In the novel it was a very brave choice by Newman to have a main character that does not speak, and the other main characters are a baby and a goat. On top of this, as it is written in third person, with shifting focus, we never actually see into the Vagrant’s head, which again is more complicated. However, Newman really made this work. With looks and small motions the Vagrant is able to convey his point. While he is wrapped in mystery, as we never hear the Vagrant’s story from his point of view, he was still a completely realized character. My favorite interactions though are the ones between the Vagrant and the baby. You can see one of their interactions below.

The next kick is more vigorous. Pulling back his coat once again, the Vagrant frowns down at the baby. It stops kicking and looks up at him. He raises his eyebrows at it and the baby smiles. The cycle repeats several times, the baby smiling a little more with each repetition. The Vagrant stops walking and sighs.

Adding to the Vagrant’s appeal is the fact that he does not fall into many of the conventions that readers can expect from a character completing a massive quest. Instead, whilst he is brave the Vagrant is also fallible. He fails people, he can’t save everyone every time, he is not able to dodge everything and gets injured, there are times when he is so exhausted he passes out, and he also occasionally does not know what to do. There were times he reminded me of Captain America (which is a great thing for me), in that the Vagrant is devoted to the ideals he supports and he will occasionally go against those from the institution that should align with those ideals. More than that the Vagrant acts, without his knowledge, as a beacon within a dark world that gives some people the first hope in a long time.

The characters that the Vagrant interacts with are all interesting and rather varied. It is hard to talk about any of them specifically without giving plot points away. Mostly it is interesting to realize that in such a dark world it is never clear what people’s intentions are, and who can be trusted. It was also remarkable how the different characters interacted with the Vagrant’s muteness. There is one character in particular that I really loved, especially in how he was able to really read the Vagrant, and their interactions always made me smile!

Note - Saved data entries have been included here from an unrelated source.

Properties predicted by machine learning for materials that may not exist (not first-principles results)

compound  space group  system  theory  remark  result
Sr3LaGe4O12  Amm2  -  ML-HSE06  -  predicted band-gap energy 0.00 eV
AlKO₈Se₂  Cmmm  -  ML-r2SCAN  -  shear modulus G 40.5 GPa
amorphous Te64Hf21Nb15 oxide  -  -  ML-r²SCAN with HSE06's shift  a learned potential made the glass; this method failed a lab check  predicted optical gap E_opt from Tauc extrapolation 3.70 eV
MgSe  P6₃/mmc  -  ML-r2SCAN  -  predicted band-gap energy 2.74 eV
monolayer TiS3 on Pt3Sn(111)  -  -  ML-r²SCAN+rVV10  -  rigid work of separation 1.13 J/m²
CaMg₃O₄  Cmmm  -  ML-r2SCAN  -  isotopically pure average lattice thermal conductivity at 300 K (r2SCAN, BTE) 13.7 W m-1 K-1
monolayer phosphorene on a graphite electrode  -  -  ML-r²SCAN+rVV10 with HSE06 band edges  this method failed a lab check  electron Schottky barrier 0.74 eV
GaIrZn  P4/nmm  -  ML-r2SCAN  -  bare plasma frequency ωpl 4.76 eV
amorphous SiO₂/HfO₂ interface modified by an oxide layer of 50 at.% Mg and 50 at.% Ta on a cation basis  -  -  ML-r2SCAN  a learned potential made the glass; this method failed a lab check; the HfO2 is largely crystalline  threshold voltage shift ΔVth -0.162 V
ordered TaTe₀.₅Se₁.₅  P-3  -  ML-HSE06  -  predicted band-gap energy 0.00 eV
Ag₄CdGa₂O₈Pb  C2/m  -  ML-r2SCAN  -  predicted band-gap energy 0.31 eV
Hf₂InZn₂  P4/mbm  -  ML-r2SCAN  -  ΔEf -0.26 eV/atom
Bi₂NiO₆Pd  P2₁/c  -  ML-r²SCAN+U  -  bulk modulus B 139 GPa
Al₃LaTe₆  Cc  -  ML-r²SCAN and r²SCAN+rVV10  -  high-frequency dielectric constant 7.37
monolayer HfSe₂ on an Y(10-10) electrode  -  -  ML-r²SCAN+rVV10  -  rigid work of separation 2.08 J/m²
Ba₃Ga₃Sb₅  C2/c  -  ML-r2SCAN  -  isotopically pure average lattice thermal conductivity at 300 K (r2SCAN, BTE) 0.66 W m-1 K-1
bcc Ta  -  isolated Cu solute atom  ML-r2SCAN  -  solution energy relative to the elemental solute 0.69 eV
amorphous Si61Al36Ni3 oxynitride with 50% N  -  -  ML-r2SCAN  a learned potential made the glass  static relative permittivity εr 8.0
Ca₂La₂O₅  Cmcm  -  ML-r2SCAN  -  ΔEf -3.38 eV/atom
CoFe₂Ir  P4/mmm  -  ML-r2SCAN  -  predicted band-gap energy 0.00 eV
MgSrZn  P6₃/mmc  -  ML-r2SCAN  -  ΔEf -0.10 eV/atom
As₂Ni₃O₈  R-3m  (11-23)-oriented surface  ML-r²SCAN+rVV10  -  ionization potential (IP) 6.66 eV
MnPb₃S₄  R-3m  -  ML-HSEsol  -  high-frequency dielectric constant 11.4
amorphous Zr0.7La0.3O1.85 on Ga2AsP  -  -  ML-r²SCAN with hybrid band edges  a learned potential made the glass; this method failed a lab check  CBO (barrier for electrons) 1.32 eV
Zr₂Si/β-Ga₂O₃(100) interface  -  -  ML-r2SCAN  -  γ_int -2.93 J/m²
Mg₃O₂₂TiW₃Zr₆  P-3  (10-11)-oriented surface, from the bulk band edges  ML-r²SCAN+U  -  ionization potential (IP) 4.66 eV
O₆V₂Zn  C2/c  at 300 K  ML-r²SCAN+U  -  κ_lat without phonon-isotope scattering 2.31 W m-1 K-1
PdPt₂W  Amm2  -  ML-r2SCAN  -  bare plasma frequency ωpl 4.04 eV
monolayer HfSe2 on Ti2CCl2  -  -  ML-r²SCAN+rVV10  -  rigid work of separation 0.24 J/m²
KLa2Te3  Fddd  (103) surface  ML-r²SCAN+rVV10  -  electron work function 2.92 eV
amorphous Si67K22Y11 oxide  -  -  ML-r²SCAN+rVV10  a learned potential made the glass  E_form -3.01 eV/atom
amorphous Mn68B21Ca11 oxynitride with 16% N  -  -  ML-r²SCAN+rVV10  a learned potential made the glass  Young's modulus E 65 GPa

For me a hero is nothing without a good villain, and there are number of evil characters that the Vagrant faces. The main evil is the Usurper (who has several other names as well), who in turn has many minions. There is also the Uncivil, the First, and a plethora of other dark creatures. It took me a while to figure out that the Usurper and the Uncivil were different entities, but once I had that figures out the plot was easier to follow. It also was a bit hard to figure out how all the different terms associated with evil in the story fit together, but I feel that has more to do with my unfamiliarity with high fantasy novels. The villains and their alliances and infighting are part of the story that I am most looking forward to re-reading.

It has been a long time since I was so completely blown away by a book, and this one really did that. One of my main worries when reading a book that I love right away is what is going to happen at the end? I have had many books ruined at the end for me, whether I disagree with what the author did, or things are left unexplained, or the books changes direction abruptly. I admit I was so worried going into the last few chapters of this book (and was very worried it would actually turn out to be a series with no real ending). However, I absolutely loved the ending, especially the last few sentences. Honestly, I couldn’t stop smiling because it was such a perfect ending for the story! This book is going on my favorite list, and I will be forcing several of my friends to read it. I think people who enjoy the worlds of Garth Nix in the Old Kingdom books will like this world, and fans of slightly flawed heroes will appreciate the Vagrant.

Final Verdict: An amazing and complex journey with amazing characters that I am already planning to re-read!